In 1964 Haiti's dictator Papa Doc Duvalier expelled the Jesuit order from the country. Bajeux asked his fellow priests to sign a letter of protest. His bishop reported him to the government, and Duvalier expelled Bajeux. He settled in Santo Domingo, the capital city of the Dominican Republic, where he began ministering to other Haitian exiles. Later that year, Duvalier's Tonton Macoutes militia kidnapped Bajeux's mother, his two sisters, and two of his brothers from their home in the middle of the night. They all later died in the Fort Dimanche prison, which The Miami Herald described as "the regime's most infamous hellhole".

Following his time in Santo Domingo, Bajeux traveled to Cuernavaca, Morelos, Mexico, where he spent one year editing a collection of documents about the history of Latin America. In 1967 he became a professor of comparative literature and Caribbean literature at the University of Puerto Rico in San Juan, a position he held until 1992. During his years in San Juan he taught literature and religion at the university and gained prominence writing about Haiti.

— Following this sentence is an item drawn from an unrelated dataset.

First-principles data

According to BEEF-vdW, Cs2TiBr4I2 (Immm) has a heat of formation of -1.62 eV per atom. According to PBEsol, Be2CuInTe4 (I-42m, tetragonal) has a heat of formation of -0.25 eV per atom. At the PBEsol level, Mn14FeAl (Amm2) (remark: doubtful) shows a heat of formation of -0.02 eV per atom. According to HSE06, TlSbF6 (R-3m, rhombohedral) (initial space group R-3m) has a heat of formation of -2.36 eV per atom. At the r²SCAN level, PbSnO3 (I4/mcm, tetragonal) shows a heat of formation of -1.61 eV per atom. According to MACE-MPA-0 (machine-learned potential), Mg2SnGeP4 (I-4, tetragonal) has a heat of formation of -0.33 eV per atom. According to r²SCAN+rVV10, GeBi2Se4 (I-4m2, tetragonal) has a heat of formation of -0.25 eV per atom. At the r²SCAN level, Mo2Cr3C2 (C2/m) shows a heat of formation of 0.02 eV per atom. At the SevenNet-0 (machine-learned potential) level, Bi2SnGeSb2Te8 (Pm, monoclinic) (remark: doubtful: it includes the strain energy of another functional's geometry) shows a heat of formation of -0.22 eV per atom. According to HSE06, La2InTe (R-3m) (remark: doubtful: it includes the strain energy of another functional's geometry) has a heat of formation of -1.16 eV per atom. According to r²SCAN+D3(BJ)+SOC, Sc4AsSe3 (I4/mmm, tetragonal) has a heat of formation of -1.85 eV per atom. According to LDA, Nb5Ir4Pd (P4/mmm) (remark: doubtful: it includes the strain energy of another functional's geometry) has a heat of formation of -0.50 eV per atom.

In 1977 he earned a PhD in Romance languages and literatures from Princeton University, where he was Assistant Master of Princeton Inn College, later known as Forbes College. His dissertation concerned black Caribbean poetry. Bajeux's wife Sylvie is a 1979 graduate alumna of Princeton and also a relative of some of the 13 Jeune Haiti rebels.

During his years in exile, Bajeux remained active struggling for human rights in Haiti. The World Council of Churches helped him found the Ecumenical Center for Human Rights in Santo Domingo in 1979. He was an early supporter of Leslie Manigat's efforts to oust the Duvalier regime but came to believe Manigat was too interested in acquiring power. He also joined a group based in the Dominican Republic planning guerrilla attacks against the Duvalier regime.